I'm having some trouble naming some files that I wrote. I don't really know the different between a stream, I/O, a handler, a processor (Is this a real concept?), and a controller. These are what my files look like in Ruby:
Starting from the rakefile:
desc "Calculate chocolate totals from a CSV of orders"
task :redeem_orders, [:orders_csv_path, :redemptions_csv_path] do |t, args|
args.with_defaults(:orders_csv_path => "./public/input/orders.csv", :redemptions_csv_path => "./public/output/redemptions.csv")
DataController.transfer(
input_path: args[:orders_csv_path],
output_path: args[:redemptions_csv_path],
formatter: ChocolateTotalsFormatter,
converter: ChocolateTotalsConverter
)
end
Then the controller (which in my mind delegates between different classes with the data obtained from the rakefile):
class DataController
def self.transfer(input_path:, output_path:, formatter:, converter:)
data_processor = DataProcessor.new(
input_path: input_path,
output_path: output_path,
formatter: formatter
)
export_data = converter.convert(data_processor.import)
data_processor.export(export_data)
end
end
The processor (which performs imports and exports according to the various files that were passed into this file):
class DataProcessor
attr_reader :input_path,
:output_path,
:formatter,
:input_file_processor,
:output_file_processor
def initialize(input_path:, output_path:, formatter:)
#input_path = input_path
#output_path = output_path
#formatter = formatter
#input_file_processor = FileProcessorFactory.create(File.extname(input_path))
#output_file_processor = FileProcessorFactory.create(File.extname(output_path))
end
def import
formatter.format_input(input_file_processor.read(input_path: input_path))
end
def export(export_data)
output_file_processor.write(
output_path: output_path,
data: formatter.format_output(export_data)
)
end
end
the converter referenced in the controller looks like this (it converts data that was passed in to a different format... I'm more confident about this naming):
class ChocolateTotalsConverter
def self.convert(data)
data.map do |row|
ChocolateTotalsCalculator.new(row).calculate
end
end
end
And the FileProcessorFactory in the above code snippet creates a file like this one that actually does the reading and the writing to CSV:
require 'csv'
class CSVProcessor
include FileTypeProcessor
def self.read(input_path:, with_headers: true, return_headers: false)
CSV.read(input_path, headers: with_headers, return_headers: return_headers, converters: :numeric)
end
def self.write(output_path:, data:, write_headers: false)

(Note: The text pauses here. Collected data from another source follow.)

* Cd4As2Br3 [Pa-3], after r2SCAN+rVV10 structural relaxation: mBJ calculated direct band gap 2.04 eV
* Gd4GaSbS9 [Aea2]: r²SCAN+D4 spin moment per Gd atom 6.97 μB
Computed values

Formula  Symmetry  Case  Method  Remark  Result
Ba₇Sb₃N₂  I4/mmm, #139  -  DFT (r2SCAN)  -  density of states within about 0.4 eV of the Fermi level 0.602 states/eV per atom
Ti₃CrCN  Amm2, #38  spins up-up-down  DFT (r2SCAN)  -  density of states within about 0.4 eV of the Fermi level 0.478 states/eV per atom; spin polarisation near the Fermi level -1.70 %; largest spin moment on one atom 1.255 μB
ScTiCu₄In₂  P4/mmm, #123  P4/mmm order with 67% unlike pairs  DFT (r2SCAN)  -  density of states within about 0.4 eV of the Fermi level 0.712 states/eV per atom; energy relative to the P4/mmm order with 100% unlike pairs 170.1 meV/atom
WMoC  Pca2₁, #29  +1.6% uniaxial strain along [001]  r2SCAN+rVV10  -  density of states within about 0.4 eV of the Fermi level 0.497 states/eV per atom; energy relative to the unstrained cell 3.921 meV/atom; uniaxial stress, positive in tension 6.347 GPa
Co₂Pt₃Pd₂  C2/m, #12  spins alternating (010) planes  DFT (r2SCAN)  doubtful: the cell isn't fully relaxed  density of states within about 0.4 eV of the Fermi level 1.103 states/eV per atom; largest spin moment on one atom 2.243 μB
ZrCrNi₄Te₆  Pm, #6  -  r2SCAN+rVV10  doubtful  density of states within about 0.4 eV of the Fermi level 0.685 states/eV per atom; spin polarisation near the Fermi level 21.99 %; largest spin moment on one atom 3.175 μB
Pt₉AuSn₂  P4/mmm, #123  +3% biaxial strain in the (001) plane  DFT (r2SCAN)  -  density of states within about 0.4 eV of the Fermi level 0.789 states/eV per atom; mean in-plane stress, positive in tension 4.204 GPa
LaY₃Si₄  Pm, #6  Amm2 order with 39% unlike pairs  MS0  -  density of states within about 0.4 eV of the Fermi level 0.559 states/eV per atom
NbV₂O₆  P4₂/mnm, #136  on the lattice of NbMo2O6  DFT (PBEsol)  -  density of states within about 0.4 eV of the Fermi level 0.531 states/eV per atom; spin polarisation near the Fermi level 69.57 %; largest spin moment on one atom 1.296 μB
Sc₄ZrS  C2/c, #15  -  DFT (PBEsol)  -  density of states within about 0.4 eV of the Fermi level 1.035 states/eV per atom
BaSrCo4P8  P4/mmm  +1% biaxial strain in the (001) plane  TM  -  density of states within about 0.4 eV of the Fermi level 0.565 states/eV per atom
Pb₂SnSi₃C₆  P1, #1  -  DFT (PBEsol)  -  density of states within about 0.4 eV of the Fermi level 0.154 states/eV per atom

DFT results

V2O5 in Cmmm was studied in r²SCAN (remark: doubtful: it includes the strain energy of another functional's geometry), where its formation energy from the elements equals -2.31 eV per atom. As measured, V2O5 (Pmmn) has a formation enthalpy of -1562 kJ/mol, or -2.313 eV/atom (298 K). NTi in Fm-3m (keeping the ZrN lattice) was studied in revTPSS, where its N(E) within ~0.2 eV of E_F equals 0.588 states/eV per atom and its ⟨v_F⟩ equals 5.470 10⁵ m/s.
Calculated properties

- Cd6S5Se (space group C222), neutral Se-on-S antisite (site 2 of 3), 24-atom cell: HSE06 calculated maximum gap around the Fermi energy 1.969 eV, calculated HOMO-LUMO gap 1.969 eV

Calculated properties

* Sn₅S₈Se₂ (space group C2/m, #12), nanosheet, 2-layer-thick film: LDA conduction band minimum below the vacuum level 5.51 eV
* MgZn2P2, (11-20) film, about 8 Å thick (on the ordered crystal's own axes): PBEsol conduction band minimum below the vacuum level 3.74 eV
* SnSi₂Ge₃ (110) surface (space group Cmc2₁, #36), film thickness: 7.9 Å, termination: H: PBEsol conduction band minimum below the vacuum level 3.31 eV
* Pt2S3Se, sheet: r2SCAN conduction band minimum below the vacuum level 4.57 eV
* SnPt₂Se₆ (space group P-31m, #162), nanosheet, 2-layer-thick film: optB88-vdW conduction band minimum below the vacuum level 4.70 eV
* GaBNP, indium substituting for gallium in a sheet, 1 out of 8: HSE06 conduction band minimum below the vacuum level 3.66 eV
* Ca₂CdAsBi (010) surface (space group Cmc2₁, #36), 8.1-Å-thick slab: PBEsol conduction band minimum below the vacuum level 2.38 eV
* sanguite (potassium copper trichloride), (010) surface, 13.7-Å-thick slab: PBEsol+D3(BJ) (remark: not the ground state; doubtful) conduction band minimum below the vacuum level 5.08 eV
* lithium hexafluoroplatinate(IV) (space group P4₂/mnm, #136), (100) surface, 7.0-Å-thick slab: HISS conduction band minimum below the vacuum level 8.22 eV
* strontium peroxide, (100) thin film, ~10 Å thick, outermost O replaced by Se: HSE06 conduction band minimum below the vacuum level 3.07 eV
* Ga₂AlB₂P₅ (010) surface (space group Cm, #8), 5.3-Å-thick slab: HSE06 conduction band minimum below the vacuum level 5.15 eV
* CsAgCl2 (space group P4/nmm), (100) surface, 5.0 Å film: MGGAC conduction band minimum below the vacuum level 2.29 eV
* Ba₂N₂F (010) surface (space group C2/c, #15), 8.2-Å-thick slab: HSEsol (remark: doubtful: this k-mesh is coarse for a metal) conduction band minimum below the vacuum level 0.94 eV
* tetragonal magnesium fluoride (110) surface, 16.4-Å-thick slab: LDA conduction band minimum below the vacuum level 3.39 eV
* Ca2AuO2Br (space group R-3m), (11-20) surface, 3.8 Å film: r2SCAN conduction band minimum below the vacuum level 1.55 eV
* Y₂CN₂O₂ (11-20) surface (space group P-3m1, #164), 7.4-Å-thick slab: HSE06 conduction band minimum below the vacuum level 1.27 eV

CSV.open(output_path, "w", write_headers: write_headers) do |csv|
data.each do |row|
csv << row
end
end
end
end
I'm having trouble with naming. Does it looks like I named things correctly? What should be named something like DataIO vs DataProcessor? What should a file named DataStream be doing? What about something that's a converter?
Ruby isn't a kingdom of nouns. Some programmers hear "everything is an object" and think "I am processing data, therefore I need a DataProcessor object!" But in Ruby, "everything is an object". There's only one novel "thing" in your example: a chocolate order (maybe redemptions, too). So you only need one custom class: ChocolateOrder. The other "things" we already have objects for: CSV represents the CSV file, Array (or Set or Hash) can represent the collection of chocolate orders.
Processing a CSV row into an order, converting an order into workable data, and totaling those data into a result aren't "things". They're actions! In Ruby, actions are methods, blocks, procs, lambdas, or top-level functions*. In your case I see a method like ChocolateOrder#payment for getting just the price to add up, then maybe some blocks for the rest of the processing.
In pseudocode I imagine something like this:
# input
orders = CSV.foreach(input_file).map do |row|
# get important stuff out of the row
Order.new(x, y, z)
end
# processing
redemptions = orders.map { |order| order.get_redemption }
# output
CSV.open(output_file, "wb") do |csv|
redemptions.each do |redemption|
# convert redemption to an array of strings
csv << redemption_ary
end
end
If your rows are really simple, I would even consider just setting headers:true on the CSV so it returns Hash and leave orders as that.
* Procs, lambdas, and top-level functions are objects too. But that's beside the point.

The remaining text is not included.